Carrey dons many disguises in the film, giving him ample opportunity to steamroll his co-stars, but Streep is difficult to steamroll even in her most restrained performances. She plays Aunt Josephine in the movie, the orphans’ relative and temporary guardian who is obsessed with grammatical correctness and suffers from OCD. Working opposite Streep, Carrey hit a new level of performing that he never knew he could reach.
“I’m not sure what she was doing, but I was definitely on, I was on it. I was on it,” he said in an interview with RadioFree. “And I could feel it.”
Like many actors who work with the multi-time Oscar winner, Carrey was struck by how approachable and self-deprecating Streep was. “The first time I met Meryl, it was like jazz,” he said, adding, “It’s like a watermark in any actor’s career to work with Meryl Streep. And she’s really nice and supportive. What other cliche actor thing can I say? I mean, I feel sorry for her because she’s getting so many compliments, and she’s always like, ‘Oh my gosh, oh no. I’m just working.’ She’s very humble about it, just really fun to play with.”

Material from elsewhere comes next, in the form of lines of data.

Relaxed structures: amorphous SiO2/HfO2 with an oxide layer of 50% Ge and 50% Tb

Each slab has the added oxide between SiO2 below and HfO2 above. Learned potentials melted, quenched and relaxed it. DFT then relaxed only its middle, for up to 12 steps.

A slab (Ge4Hf24O110Si24Tb4), relaxed in r2SCAN:
166
Lattice="10.5 0 0 0 10.5 0 0 0 29" pbc="T T F"
O 0.84 8.941 5.137
O 9.098 7.178 5.38
O 3.725 9.862 5.4
O 5.346 7.885 5.456
O 8.989 4.465 5.642
O 6.382 10.398 5.591
O 1.665 0.791 5.704
O 8.192 1.866 5.797
O 4.191 5.452 5.832
Si 2.143 9.735 5.841
O 2.261 3.598 5.868
O 6.791 5.821 5.857
Si 9.937 8.491 5.916
Si 5.168 9.394 6.024
O 8.937 9.77 6.006
Si 8.383 5.905 6.126
Si 7.77 0.373 6.305
Si 5.375 6.476 6.255
Si 1.586 2.216 6.466
Si 9.028 3.075 6.494
O 0.037 2.566 6.672
Si 2.922 4.879 6.66
O 1.899 6.135 6.899
O 2.336 8.826 7.202
O 10.449 7.977 7.371
Si 1.474 7.513 7.679
O 5.347 9.317 7.652
O 8.534 5.994 7.751
O 7.542 0.557 7.9
O 2.355 1.893 7.853
O 5.153 6.781 7.852
O 8.458 3.424 7.991
O 3.437 4.273 8.091
Si 5.214 8.133 8.767
Si 2.932 2.97 8.906
Si 8.52 4.809 8.862
O 1.752 7.668 9.276
O 6.758 8.508 9.253
Si 7.042 10.139 9.263
O 7.183 4.936 9.726
O 4.046 2.228 9.781
O 9.9 4.692 9.75
O 5.678 0.282 10.015
O 1.84 3.489 10
O 4.356 8.184 10.088
O 2.917 10.206 10.14
O 8.311 10.126 10.258
Si 1.863 8.879 10.424
O 0.383 9.608 10.366
Si 4.163 0.715 10.461
Si 0.525 4.164 10.774
O 3.8 5.759 10.869
Si 9.537 9.794 11.223
Si 6.941 4.985 11.332
Ge 4.649 7.102 11.451
O 0.029 2.923 11.677
O 6.326 6.527 11.713
O 5.877 3.903 11.835
O 1.167 5.21 11.773
O 2.059 8.202 11.856
O 3.95 1.258 12.02
Tb 3.788 3.996 11.957
O 9.533 0.61 12.144
O 8.289 5.08 12.181
O 9.439 8.575 12.367
Si 0.037 1.702 12.688
O 4.614 8.082 12.92
O 1.479 0.946 12.954
Tb 1.551 6.607 13.263
Si 3.009 1.369 13.36
O 3.692 5.789 13.65
Tb 7.606 6.399 13.737
O 2.816 2.939 13.755
Si 9.506 8.604 14.041
O 9.88 2.087 14.159
Si 4.351 7.152 14.237
O 10.072 7.067 14.395
O 3.87 0.661 14.52
O 8.022 8.498 14.607
O 10.475 9.733 14.684
O 8.276 4.742 14.972
O 6.277 2.029 15.061
O 5.734 6.965 15.054
O 3.086 7.855 15.075
O 6.043 9.81 15.118
O 1.179 5.082 15.18
Si 5.331 0.69 15.276
Ge 10.452 0.826 15.428
Hf 8.256 2.855 15.586
Hf 2.17 3.469 15.749
O 1.444 1.568 15.822
O 4.117 3.763 16.026
Hf 9.869 5.721 16.104
O 9.074 1.097 16.424
Hf 6.751 8.341 16.356
O 9.784 3.721 16.673
O 8.355 6.992 16.808
Ge 3.094 8.385 16.76
O 4.916 1.062 16.885
Ge 5.274 2.833 16.881
O 4.738 8.878 17.142
O 6.997 3.22 17.184
O 1.941 9.551 17.297
O 0.297 6.244 17.737
O 3.069 6.905 17.749
O 2.016 3.356 17.825
O 6.962 9.882 17.821
O 6.173 6.833 17.877
O 4.974 3.205 18.622
Tb 10.31 3.172 18.749
Hf 5.006 10.216 18.772
O 8.549 4.685 19.069
Hf 7.824 6.643 19.084
O 3.486 1.033 19.224
O 8.594 1.817 19.191
Hf 1.577 6.507 19.171
Hf 4.687 6.906 19.191
Hf 7.068 3.287 19.281
Hf 1.937 10.138 19.287
Hf 3.106 3.269 19.428
O 8.71 8.426 19.373
O 3.612 8.842 19.45
Hf 8.047 10.321 19.402
O 3.43 5.288 19.559
O 0.853 1.328 19.74
O 6.239 1.127 19.76
O 6.165 5.212 19.823
O 0.977 8.374 19.795
O 6.027 8.438 19.843
O 0.883 4.754 19.877
O 2.162 3.167 21.421
O 7.411 3.178 21.412
O 2.164 6.672 21.419
O 7.414 6.664 21.412
O 2.16 10.169 21.42
O 7.408 10.165 21.412
O 4.884 3.171 21.607
O 10.137 3.171 21.607
O 4.887 6.67 21.605
O 10.139 6.672 21.611
O 4.883 10.171 21.608
O 10.134 10.171 21.606
Hf 0.754 1.42 21.902
Hf 6 1.421 21.895
Hf 0.756 4.92 21.903
Hf 6.007 4.92 21.898
Hf 0.755 8.421 21.904
Hf 6.003 8.421 21.894
Hf 3.422 3.168 23.003
Hf 8.669 3.17 22.996
Hf 3.424 6.668 23.001
Hf 8.668 6.668 22.998
Hf 3.418 10.168 23.003
Hf 8.667 10.168 22.995
O 2.127 1.419 23.374
O 4.57 1.42 23.427
O 7.377 1.421 23.36
O 9.817 1.42 23.424
O 2.133 4.922 23.373
O 4.574 4.919 23.425
O 7.38 4.922 23.373
O 9.821 4.918 23.426
O 2.13 8.422 23.376
O 4.573 8.419 23.424
O 7.378 8.417 23.364
O 9.819 8.421 23.428

A slab (Ge4Hf24O110Si24Tb4), relaxed in r2SCAN:
166
Lattice="10.5 0 0 0 10.5 0 0 0 29" pbc="T T F"
O 9.739 0.756 5.088
O 1.187 9.284 5.218
O 9.006 8.667 5.416
O 8.738 3.546 5.515
O 8.251 6.157 5.499
Si 10.173 9.781 5.674
O 3.973 8.956 5.817
O 6.047 0.08 5.933
O 2.245 6.961 5.875
Si 9.345 2.083 5.998
O 5.645 2.652 6.024
O 3.972 4.904 6.024
O 6.487 8.022 6.086
Si 2.411 8.58 6.089
Si 8.047 7.609 6.213
Si 8.325 4.835 6.436
O 3.032 2.526 6.542
Si 5.438 9.182 6.492
Si 6.451 1.424 6.736
O 0.265 2.458 6.664
Si 4.377 3.445 6.656
Si 2.793 5.747 6.803
O 8.058 1.578 6.859
Si 1.647 2.975 7.297
O 1.712 4.614 7.275
O 6.914 4.845 7.283
O 10.213 9.863 7.295
O 9.506 5.06 7.549
O 2.159 9.079 7.625
O 8.411 7.379 7.822
O 3.34 6.514 8.115
O 5.422 9.258 8.135
O 4.755 3.789 8.216
O 0.404 7.352 8.218
Si 0.667 8.96 8.239
O 5.941 1.275 8.269
Si 9.608 6.411 8.447
O 1.731 2.239 8.726
Si 6.05 4.673 8.664
Si 5.697 10.465 9.182
O 5.516 6.02 9.38
O 9.758 2.968 9.569
Si 3.986 6.555 9.595
O 7.215 4.027 9.671
O 0.475 9.475 9.737
O 9.301 5.729 9.88
Si 0.778 2.53 10.049
O 6.96 9.926 10.043
Si 8.785 4.17 10.137
O 4.537 0.504 10.191
O 3.789 8.009 10.308
O 3.262 5.481 10.601
O 1.288 3.845 10.848
O 0.864 1.206 11.021
Si 0.152 10.217 11.129
O 9.109 0.094 11.361
Si 1.936 5.173 11.496
Si 7.553 10.216 11.534
O 8.992 4.004 11.746
O 0.941 6.46 11.669
Ge 4.912 0.748 11.89
Si 4.076 8.174 11.936
O 6.649 0.973 12.088
O 5.245 7.096 12.154
O 0.614 9.157 12.294
O 7.391 8.988 12.534
O 4.409 9.671 12.487
O 4.121 2.008 12.776
O 8.797 6.573 12.831
Si 1.161 7.672 12.796
O 2.781 7.775 12.823
O 6.874 5.049 12.85
Si 8.483 5.003 12.893
O 2.437 4.803 12.992
Tb 4.759 4.668 13.349
Hf 6.942 7.246 13.331
O 0.624 7.223 14.277
O 9.114 4.458 14.352
O 5.311 6.376 14.51
Tb 2.888 1.517 14.562
Tb 1.171 4.706 14.853
O 0.859 2.458 14.962
O 3.467 3.721 15.089
O 6.334 3.68 15.093
O 7.492 7.638 15.265
O 2.443 10.081 15.284
Ge 7.982 3.856 15.641
O 9.896 10.438 15.615
Tb 9.632 8.361 15.735
O 5.393 9.336 15.799
Ge 10.206 1.575 16.041
O 8.589 2.293 16.016
Hf 5.51 7.341 16.183
O 4.552 1.362 16.274
O 3.403 7.426 16.401
Hf 4.853 3.424 16.506
Ge 2.628 8.967 16.553
Si 5.17 10.469 16.894
O 8.179 5.029 16.96
O 0.829 5.207 17.008
O 5.161 5.363 17.044
O 1.101 8.758 17.394
O 0.315 1.941 17.622
O 6.508 0.241 17.771
O 3.877 9.77 17.791
O 6.503 3.19 17.914
O 3.373 3.595 17.922
O 9.252 7.727 17.916
O 6.2 7.379 18.144
Hf 9.66 5.646 18.288
Hf 2.387 5.38 18.453
Hf 6.423 5.204 18.599
Hf 6.914 1.656 19.129
O 3.617 6.73 19.113
O 0.772 6.526 19.253
Hf 0.37 8.454 19.312
O 9.643 4.111 19.525
O 7.997 6.181 19.53
Hf 7.51 8.138 19.504
Hf 0.035 2.293 19.567
Hf 3.928 8.554 19.567
O 8.813 1.394 19.667
Hf 3.489 2.565 19.704
O 5.104 1.44 19.778
O 1.912 1.505 19.823
O 2.119 4.241 20.024
O 5.428 4.426 20.038
O 2.094 9.234 19.998
O 5.759 9.181 20.047
O 9.121 9.248 20.002
O 0.29 2.943 21.673
O 3.815 2.944 21.675
O 7.303 2.941 21.678
O 0.305 8.194 21.671
O 3.825 8.195 21.668
O 7.315 8.192 21.673
O 0.306 0.221 21.864
O 3.811 0.223 21.862
O 7.309 0.223 21.871
O 0.307 5.469 21.871
O 3.813 5.47 21.872
O 7.309 5.472 21.877
Hf 2.059 9.612 22.148
Hf 2.058 4.363 22.155
Hf 5.561 4.357 22.164
Hf 9.055 4.356 22.162
Hf 5.561 9.608 22.152
Hf 9.057 9.607 22.154
Hf 0.302 1.694 23.256
Hf 3.807 1.693 23.257
Hf 7.305 1.694 23.264
Hf 0.311 6.946 23.257
Hf 3.816 6.948 23.256
Hf 7.314 6.948 23.263
O 2.05 2.993 23.623
O 5.555 2.991 23.641
O 9.049 2.991 23.639
O 2.066 8.246 23.62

A Series of Unfortunate Events wasn’t the pinnacle of either actor’s career, and regardless of how Carrey felt while performing his scenes, his version of jazz in the film is more akin to a jazz solo than a jam, but it was clearly an important moment in his career. If his experience working opposite one of the greatest dramatic actors of all time had anything to do with his decision to take on another dramatic role in 2004’s Eternal Sunshine of the Spotless, we can all thank Streep, yet again, for her unparalleled contributions to cinema.